Is there a difference between the combinatorial family corresponding to a generating function, as outlined in the video, and the sequence which is generated by the generating function, or are these two things synonymous?
From the point of view of a generating function, a combinatorial family "is" just a sequence $\langle a_0, a_1, a_2, \dots \rangle$ of nonnegative integers. Generating functions are just dumb mathematical objects who don't really understand human intuitions.
From the point of view of human problem-solvers, a combinatorial family $\mathcal A$ is a set (or family) of objects counted by this sequence. Each object has an associated "length" or "weight" or whatever you want to call it; the weights are nonnegative integers. For the combinatorial family $\mathcal A$ to be counted by the sequence $\langle a_0, a_1, a_2, \dots \rangle$, we would like there to be exactly $a_i$ objects in $\mathcal A$ with "weight" or "length" $i$.
Some examples:
The point of distinguishing between the combinatorial family, the sequence, and the generating function is that nice arithmetical operations on generating functions correspond to weird arithmetical operations on sequences which correspond to nice combinatorial operations on combinatorial families.

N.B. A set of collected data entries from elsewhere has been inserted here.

Compound	Space group	Method	Result
La10Ge3Se7	C2/m, monoclinic	HSE06	calculated band gap 0.00 eV
LaVSe3	Pnma	r2SCAN	electron DOS mass mde 0.76 m₀; Nc at 300 K 1.7e+19 per cm³; energy separation to the next conduction band of the same spin 0.09 eV; energy offset to the CBM of the other spin channel 0.29 eV; hole effective mass 0.59 m₀; density of states effective mass of holes 0.39 m₀
ZnFeGe	Pmmm, orthorhombic	r2SCAN	σ_abs/V for a small spherical nanoparticle in water at λ = 400–700 nm 10 μm²/μm³; σ_abs/V for a small spherical nanoparticle in water at λ = 700–1350 nm 4.0 μm²/μm³
Tl2Np3TeO12	P-1	r²SCAN+U	5f-projected electron count per Np site in the occupied bands 3.6; band center ε_5f − E_VBM of occupied Np states -1.82 eV; 5s-projected electron count per Te site in the occupied bands 0.7; band center ε_5s − E_VBM of occupied Te states -9.68 eV; 5p-projected electron count per Te site in the occupied bands 1.2; band center ε_5p − E_VBM of occupied Te states -5.88 eV
Mg2Ni12P7	P-6	r2SCAN	resistivity–mean free path product along the worst axis 20.8 ×10⁻¹⁶ Ω m²
Pr2US5	Pnma	r2SCAN	shear modulus 40.5 GPa; Young's modulus E 103 GPa; Poisson ratio 0.27; ρ_calc 6.07 g/cm³; bulk modulus 75.2 GPa; A^U 0.09
BaAu3Sn4	P4/mmm	r2SCAN	cell volume per atom 25.8 Å³ per atom
Ca2NiIrSn4	Amm2	r2SCAN	5p-projected electron count per Sn site in the occupied bands 3.0; centre of gravity of the occupied Sn 5p states with respect to the Fermi energy -3.27 eV
AuPt2IrBa8	Cmmm, orthorhombic	r2SCAN	position of the reflectivity dip 440 nm; R_min at the reflectivity dip 24 %
CrBiS2	R-3m, rhombohedral	r2SCAN	6s-projected electron count per Bi site in the occupied bands 1.9; centre of gravity of the occupied Bi 6s states with respect to the Fermi energy -10.96 eV; 6p-projected electron count per Bi site in the occupied bands 2.7; centre of gravity of the occupied Bi 6p states with respect to the Fermi energy -3.14 eV; 3d-projected electron count per Cr site in the occupied bands 4.7; centre of gravity of the occupied Cr 3d states with respect to the Fermi energy -2.79 eV
CeNbO4	I41/a	r²SCAN+U	magnetic polarization J 0.14 T
orthorhombic GeTe	-	r²SCAN+rVV10	electron effective mass along [100] 0.10 m₀; effective electron mass in the c direction 0.18 m₀; me* along b 0.20 m₀
ScMgLiF6	P4_2nm, tetragonal	r2SCAN	shortest Mg–F bond length 1.98 Å; shortest Sc–F bond length 2.02 Å; shortest Li–F bond length 2.03 Å
GaK3F6	P2_1/c, monoclinic	r2SCAN	calculated minimum direct energy gap 7.16 eV
SbSe2	C2/m, monoclinic	r²SCAN+rVV10	5s-projected electron count per Sb site in the occupied bands 1.9; band center ε_5s − E_VBM of occupied Sb states -8.61 eV; 5p-projected electron count per Sb site in the occupied bands 2.5; 4p-projected electron count per Se site in the occupied bands 4.3; band center ε_4p − E_VBM of occupied Se states -3.04 eV
RbAuPuS3	Cmcm	r²SCAN+rVV10 shifted to the HSE06 gap	n(0) 2.71; ε_inf 7.37; n(589 nm) 2.49; long-wavelength refractive-index anisotropy 0.728; 589 nm birefringence 0.231; E_onset (direct absorption, α = 1/μm) 1.52 eV
Al3BaBr12	R3c, rhombohedral	r²SCAN+rVV10	5d-projected local density of states at the Fermi level per eV per barium atom 0.032; 3p-projected local density of states at the Fermi level per eV per aluminum atom 0.011; 4p-projected local density of states at the Fermi level per eV per bromine atom 1.03
H3PO3	Pna21	r²SCAN+rVV10	1s-projected electron count per H site in the occupied bands 0.6; band center ε_1s − E_VBM of occupied H states -4.88 eV; 3p-projected electron count per P site in the occupied bands 1.5; band center ε_3p − E_VBM of occupied P states -4.90 eV; 2p-projected electron count per O site in the occupied bands 5.0; band center ε_2p − E_VBM of occupied O states -2.50 eV
Ag3Cl2F	I4/mmm, tetragonal	r2SCAN	r2SCAN gap without SOC 1.12 eV
Y4Si3	I-43d	r2SCAN	CIE 1976 lightness 74; CIE a* 0.00; yellowness (b*) 9; CIELAB chroma C* 9
HoIrSn	P-62m	r2SCAN	5d-projected local density of states at the Fermi level per eV per holmium atom 0.61; 5d-projected local density of states at the Fermi level per eV per iridium atom 0.50; 5s-projected local density of states at the Fermi level per eV per tin atom 0.018; 5p-projected local density of states at the Fermi level per eV per tin atom 0.55
Zn2Ag3Cu3	Amm2, orthorhombic	r2SCAN	plasma energy 7.80 eV; root mean square (RMS) electron velocity on the Fermi surface 11.3 ×10⁵ m/s; ρλ 9.68 ×10⁻¹⁶ Ω m²; lowest free-carrier plasma energy 7.18 eV; Drude plasma energy (maximum over directions) 8.82 eV; ρλ product along the best axis 7.76 ×10⁻¹⁶ Ω m²
ThLi2K2S4	C2/m, monoclinic	r2SCAN	principal EFG component Vzz at the K site -0.44 ×10²¹ V/m²; (Vxx − Vyy)/Vzz at the K site 0.76; magnitude of CQ(K) 0.636 MHz; highest-frequency K NQR line 0.347 MHz; principal EFG component Vzz at the Li site 0.04 ×10²¹ V/m²; (Vxx − Vyy)/Vzz at the Li site 0.88
CuBiOS	P4/nmm, tetragonal	r2SCAN	CBM effective mass 0.36 m₀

For example, as mentioned in the video, the product $A(x) \cdot B(x) = C(x)$ corresponds to a convolution of sequences: $a_n b_0 + a_{n-1}b_1 + \dots + a_0 b_n = c_n$. This corresponds to a Cartesian product of combinatorial families: $\mathcal C = \mathcal A \times \mathcal B$, with the "length" or "weight" of an ordered pair $(a,b) \in \mathcal C$ corresponding to the sum of the $\mathcal A$-weight of $a$ and the $\mathcal B$-weight of $b$.